3.3. 3) a) During the introduction of the Anabaptist, it says, "A passerby who had never been baptized, a good Anabaptist named Jacques.." This is ironic because an Anabaptist should believe that getting baptized at birth is inappropriate, but is appropriate when you are older. A full grown man not being baptized yet an Anabaptist is ironic. b) Pangloss getting a STD is ironic because he was a philosopher who taught Candide of the world and only of just actions. His adultery with the maid gave him a STD. Somebody who preaches of just actions commits an unjust one is ironic.

3.4. 4) a) Voltaire was satirizing how people who claim to be a part of a certain group shouldn't say that they are actually a part of it because most of them don't even practice the rules of their own group. b) Voltaire satirized how some people are all talk and contradict what they say by their actions.

4. Parody

4.1. 1) A parody is work intended to mock something by means of humorous imitation.

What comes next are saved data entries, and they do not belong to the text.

Relaxed structures: InP

A uniaxial stress strained InP along [111]. Positive strain is tensile. The atoms and the rest of the lattice relaxed, so that the only stress is the imposed one.

InP (Fm-3m), relaxed in optB86b-vdW (VASP):
{"group": "Fm-3m", "cell": {"a": 5.511}, "sites": [["In", "4a", 0, 0, 0], ["P", "4b", 0, 0, 0.5]]}

InP (Fm-3m), relaxed in revTPSS (VASP):
{"group": "Fm-3m", "cell": {"a": 5.481}, "sites": [["In", "4a", 0, 0, 0], ["P", "4b", 0, 0, 0.5]]}

InP (Fm-3m), relaxed in M06-SX (VASP):
{"group": "Fm-3m", "cell": {"a": 5.455}, "sites": [["In", "4a", 0, 0, 0], ["P", "4b", 0, 0, 0.5]]}

InP (Fm-3m), relaxed in LDA (SIESTA):
{"group": "Fm-3m", "cell": {"a": 5.435}, "sites": [["In", "4a", 0, 0, 0], ["P", "4b", 0, 0, 0.5]]}

InP (Fm-3m), -0.75% uniaxial strain along [111], relaxed in r2SCAN (our DFT code):
{"group": "R-3m", "cell": {"a": 3.895, "c": 9.447}, "sites": [["In", "3a", 0, 0, 0], ["P", "3b", 0, 0, 0.5]]}

InP (Fm-3m), -0.75% uniaxial strain along [111], relaxed in PBEsol (our DFT code):
{"group": "R-3m", "cell": {"a": 3.868, "c": 9.382}, "sites": [["In", "3a", 0, 0, 0], ["P", "3b", 0, 0, 0.5]]}

InP (Fm-3m), -0.75% uniaxial strain along [111], relaxed in r2SCAN-L (VASP):
{"group": "R-3m", "cell": {"a": 3.904, "c": 9.468}, "sites": [["In", "3a", 0, 0, 0], ["P", "3b", 0, 0, 0.5]]}

InP (Fm-3m), -0.75% uniaxial strain along [111], relaxed in revTPSS (VASP):
{"group": "R-3m", "cell": {"a": 3.885, "c": 9.422}, "sites": [["In", "3a", 0, 0, 0], ["P", "3b", 0, 0, 0.5]]}

InP (Fm-3m), -0.75% uniaxial strain along [111], relaxed in M06-SX (VASP):
{"group": "R-3m", "cell": {"a": 3.867, "c": 9.378}, "sites": [["In", "3a", 0, 0, 0], ["P", "3b", 0, 0, 0.5]]}

InP (Fm-3m), -0.75% uniaxial strain along [111], relaxed in HSE06 (our DFT code):
{"group": "R-3m", "cell": {"a": 3.884, "c": 9.42}, "sites": [["In", "3a", 0, 0, 0], ["P", "3b", 0, 0, 0.5]]}

InP (Fm-3m), -0.75% uniaxial strain along [111], relaxed in LDA (SIESTA):
{"group": "R-3m", "cell": {"a": 3.853, "c": 9.344}, "sites": [["In", "3a", 0, 0, 0], ["P", "3b", 0, 0, 0.5]]}

InP (Fm-3m), -1.5% uniaxial strain along [111], relaxed in r2SCAN (our DFT code):
{"group": "R-3m", "cell": {"a": 3.904, "c": 9.376}, "sites": [["In", "3a", 0, 0, 0], ["P", "3b", 0, 0, 0.5]]}

InP (Fm-3m), -1.5% uniaxial strain along [111], relaxed in PBEsol (our DFT code):
{"group": "R-3m", "cell": {"a": 3.878, "c": 9.311}, "sites": [["In", "3a", 0, 0, 0], ["P", "3b", 0, 0, 0.5]]}

InP (Fm-3m), -1.5% uniaxial strain along [111], relaxed in r2SCAN-L (VASP):
{"group": "R-3m", "cell": {"a": 3.913, "c": 9.397}, "sites": [["In", "3a", 0, 0, 0], ["P", "3b", 0, 0, 0.5]]}

InP (Fm-3m), -1.5% uniaxial strain along [111], relaxed in revTPSS (VASP):
{"group": "R-3m", "cell": {"a": 3.896, "c": 9.351}, "sites": [["In", "3a", 0, 0, 0], ["P", "3b", 0, 0, 0.5]]}

InP (Fm-3m), -1.5% uniaxial strain along [111], relaxed in M06-SX (VASP):
{"group": "R-3m", "cell": {"a": 3.878, "c": 9.307}, "sites": [["In", "3a", 0, 0, 0], ["P", "3b", 0, 0, 0.5]]}

InP (Fm-3m), -1.5% uniaxial strain along [111], relaxed in HSE06 (our DFT code):
{"group": "R-3m", "cell": {"a": 3.894, "c": 9.348}, "sites": [["In", "3a", 0, 0, 0], ["P", "3b", 0, 0, 0.5]]}

InP (Fm-3m), -1.5% uniaxial strain along [111], relaxed in LDA (SIESTA):
{"group": "R-3m", "cell": {"a": 3.862, "c": 9.273}, "sites": [["In", "3a", 0, 0, 0], ["P", "3b", 0, 0, 0.5]]}

InP (Fm-3m), -2.25% uniaxial strain along [111], relaxed in r2SCAN (our DFT code):
{"group": "R-3m", "cell": {"a": 3.913, "c": 9.305}, "sites": [["In", "3a", 0, 0, 0], ["P", "3b", 0, 0, 0.5]]}

InP (Fm-3m), -2.25% uniaxial strain along [111], relaxed in PBEsol (our DFT code):
{"group": "R-3m", "cell": {"a": 3.888, "c": 9.24}, "sites": [["In", "3a", 0, 0, 0], ["P", "3b", 0, 0, 0.5]]}

InP (Fm-3m), -2.25% uniaxial strain along [111], relaxed in optB86b-vdW (VASP):
{"group": "R-3m", "cell": {"a": 3.926, "c": 9.331}, "sites": [["In", "3a", 0, 0, 0], ["P", "3b", 0, 0, 0.5]]}

InP (Fm-3m), -2.25% uniaxial strain along [111], relaxed in r2SCAN-L (VASP):
{"group": "R-3m", "cell": {"a": 3.924, "c": 9.325}, "sites": [["In", "3a", 0, 0, 0], ["P", "3b", 0, 0, 0.5]]}

InP (Fm-3m), -2.25% uniaxial strain along [111], relaxed in revTPSS (VASP):
{"group": "R-3m", "cell": {"a": 3.907, "c": 9.279}, "sites": [["In", "3a", 0, 0, 0], ["P", "3b", 0, 0, 0.5]]}

InP (Fm-3m), -2.25% uniaxial strain along [111], relaxed in M06-SX (VASP):
{"group": "R-3m", "cell": {"a": 3.892, "c": 9.236}, "sites": [["In", "3a", 0, 0, 0], ["P", "3b", 0, 0, 0.5]]}

InP (Fm-3m), -2.25% uniaxial strain along [111], relaxed in HSE06 (our DFT code):
{"group": "R-3m", "cell": {"a": 3.904, "c": 9.277}, "sites": [["In", "3a", 0, 0, 0], ["P", "3b", 0, 0, 0.5]]}

InP (Fm-3m), -2.25% uniaxial strain along [111], relaxed in LDA (SIESTA):
{"group": "R-3m", "cell": {"a": 3.872, "c": 9.203}, "sites": [["In", "3a", 0, 0, 0], ["P", "3b", 0, 0, 0.5]]}

InP (Fm-3m), -2.25% uniaxial strain along [111], other dimensions held, relaxed in r2SCAN (our DFT code):
{"group": "R-3m", "cell": {"a": 3.886, "c": 9.305}, "sites": [["In", "3a", 0, 0, 0], ["P", "3b", 0, 0, 0.5]]}

InP (Fm-3m), -2.25% uniaxial strain along [111], other dimensions held, relaxed in PBEsol (our DFT code):
{"group": "R-3m", "cell": {"a": 3.859, "c": 9.24}, "sites": [["In", "3a", 0, 0, 0], ["P", "3b", 0, 0, 0.5]]}

InP (Fm-3m), -2.25% uniaxial strain along [111], other dimensions held, relaxed in r2SCAN-L (VASP):
{"group": "R-3m", "cell": {"a": 3.895, "c": 9.325}, "sites": [["In", "3a", 0, 0, 0], ["P", "3b", 0, 0, 0.5]]}

InP (Fm-3m), -2.25% uniaxial strain along [111], other dimensions held, relaxed in revTPSS (VASP):
{"group": "R-3m", "cell": {"a": 3.876, "c": 9.279}, "sites": [["In", "3a", 0, 0, 0], ["P", "3b", 0, 0, 0.5]]}

InP (Fm-3m), -2.25% uniaxial strain along [111], other dimensions held, relaxed in M06-SX (VASP):
{"group": "R-3m", "cell": {"a": 3.857, "c": 9.236}, "sites": [["In", "3a", 0, 0, 0], ["P", "3b", 0, 0, 0.5]]}

InP (Fm-3m), -2.25% uniaxial strain along [111], other dimensions held, relaxed in HSE06 (our DFT code):
{"group": "R-3m", "cell": {"a": 3.875, "c": 9.277}, "sites": [["In", "3a", 0, 0, 0], ["P", "3b", 0, 0, 0.5]]}

InP (Fm-3m), -2.25% uniaxial strain along [111], other dimensions held, relaxed in LDA (SIESTA):
{"group": "R-3m", "cell": {"a": 3.844, "c": 9.203}, "sites": [["In", "3a", 0, 0, 0], ["P", "3b", 0, 0, 0.5]]}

4.2. 2) Examples: a) Pangloss preventing Candide from saving the drowning Anabaptist (page 13) b) "If this is the best of all possible worlds, what must the others be like?" (page 16)

4.3. 3) a) This is a parody because Ponglass' actions mocks how ridiculous some philosophies are and how they affect people in the most desperate times. b) This is a parody of how the general belief at the time was that this world was the best of all worlds. Candide's words here question this belief and mocks it by how Pangloss gets hanged and Candide himself gets flogged.

4.4. 4) a) Voltaire satirized how some people were be too ardent in their beliefs and philosophies that they would act in the most ridiculous ways in the most desperate situations. b) Voltaire satirized how the saying, "This is the best of all worlds," was a lie. He wanted people to realize that that thought was ridiculous to think of even in the most dire times.

5. Oxymoron

5.1. 1) An oxymoron is a figure of speech that combines contradictory terms.

5.2. 2) Examples: a) Metaphysico-theologico-cosmo-nigology. (page 4) b) Heroic butchery (page 8)

5.3. 3) a) This is an oxymoron because the study of metophysico-, theologico-, and cosmo- are are types of studies but the end -nigology shoots down the three previous studies. The prefix nig- means nothing. b) This is an oxymoron because there is nothing heroic about butchering people.

5.4. 4) a) Voltaire was satirizing how the teachings and studies of philosophers all came down to be worthless to know and should be considered nothing. b) Voltaire was satirizing how soldiers and kings had a disgusting lust of war and considered killing humans heroic.

6. Understatement

6.1. 1) An understatement is a form of speech that makes something sound less than it actually is.

6.2. 2) Examples: a) "...well have amounted to thirty thousand or so corpses." (page 8) b) "A merchant bought me and took me to Tunis, where he sold me to another merchant... after Symyrna resold in Constantinople." (page 29)

6.3. 3) a) This is an understatement, because Voltaire speaks of the great number of casualties (thirty thousand) casually as if it was a rather smaller amount than normal. b) This is an understatement, because the old woman makes the life of a slave (she was practically treated as a slave) sound so general as in being sold from place to place.

6.4. 4) a) Voltaire satirized how wars resulted in great numbers of casualties and kings and nobles were practically indifferent about the number of deaths. b) Voltaire satirized how slaves were mistreated and were sold off as if they were objects.